3 days, 3 articles: wealth transfer, the Wal-Mart family, and estate taxes

Here are 3 facts that came across my inbox in the past 3 days:
1) A new report shows a revised estimate for the current generational wealth transfer between 2007-2061 is $59 trillion dollars!
What used to be popularly quoted at a $41 trillion collective inheritance, essentially, has now been increased to $59 trillion. Not surprisingly, the vast majority of the transfer will be made within the richest 10% of US households.
Many things to unpack with this – one noteworthy topic is how racialized this is…

  • the Millennial generation is more than 50% people of color (by 2040, the majority of the US population overall will be people of color)
  • Wealth is incredibly disproportionately concentrated in the hands of white folks: the “top 1%” of US households are 96.1% white, 3.9% people of color.

… meaning, the vast majority of this transfer will stay incredibly disproportionately in the hands of (a very few) white people. Teaser to point #2 below, the richest 400 Americans hold more wealth than all 41 million Black people in the US combined.
2) A new report was recently released “The Phony Philanthropy of the Walmart Heirs: How the Richest Family in America Uses their Private Foundation to Mislead the Public and Increase Their Wealth.
The Walton family – the 4 children of the founder of the (in)famous Wal-Mart – are collectively the richest family in the US – worth $139.9 billion.
Like many other mega-wealthy families, they have a foundation – and have contributed a whopping (psych!) 0.04% of their riches to their foundation.
In fact, using tax loopholes and special trusts set up by their parents as vehicles to donate to the foundation, the Waltons avoid $3 billion in estate taxes.

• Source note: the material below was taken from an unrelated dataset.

{"formula": "Ti2PtSe6", "sg": "P-31m", "xc": "rev-vdW-DF2", "G_VRH [GPa]": 13.96, "Young's modulus (Voigt–Reuss–Hill average) [GPa]": 36.78, "elastic stiffness coefficient c11 [GPa]": 79.56, "elastic stiffness coefficient c12 [GPa]": 37.11, "elastic stiffness coefficient c13 [GPa]": 18.16, "elastic stiffness coefficient c33 [GPa]": 33.74}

Estate taxes that otherwise would avoid such a monstrous transfer of wealth to continue generation to generation within one single family.
3) Chuck Collins’ blog post “Derailing the Dynasty Train” focusing on estate tax – intercepting massive wealth transfer within rich families – as one key way to de-accelerate our ever-widening gap between the very-rich and … everyone else.

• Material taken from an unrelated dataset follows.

Crystal, Symmetry, Case, Theory, Cell volume per atom [Å^3/atom]
Pt3Ni2, P-1, spins ferromagnetic, PBEsol, 13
{"compound": "gaseous Ni(O2CH)2", "system": "name: bis(formato)nickel", "method": "PBE0-D3(BJ)//ωB97X-D3(BJ)", "remark": "the singlet is spin-contaminated, so the true gap may differ much; a ground state's spin is unsure", "S–T gap E_singlet − E_triplet (without ZPVE) [eV]": 0.10}
{"compound": "OH-terminated m-ZrO2(-111) (4.5 bridging OH nm⁻²)", "system": "C atom (in C9H24N3Zr; bonded to 2 H, N and C; one of 3 alike) of the adsorbed product of the step O-H* + Zr(NEtMe)4 → O-Zr(NEtMe)3* + HNEtMe, adsorbate coverage of 0.75 per nm²", "method": "PBEsol ΔSCF on r2SCAN+rVV10 geometries", "remark": "its lab check passed, but had no case like this; the product may have lower forms", "binding energy Eb of the carbon 1s level with respect to the vacuum level of the surface without adsorbates (calibrated to one measured line) [eV]": 290.16}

According to the wave-making new book by economist Thomas Piketty, Capital in the Twenty-First Century – the concentration of wealth is only going to get worse unless we do something seriously proactive to reverse it. This is what many of us have been speaking out about for years, but now being defended by a classic economist!
With wealthy families like the Waltons, the US estate tax is a meaningful levy against this tide of disparity. Yet its only currently applies to couples with $10.5 million or more in wealth (aka, the richest 0.2%). More importantly, it is riddled with loopholes such that most wealthy folks can avoid estate taxes partly, if not entirely.
How the heck are we going to intervene in the concentration of wealth if we don’t meaningfully levy the tax that, gee, intervenes in the concentration of wealth!?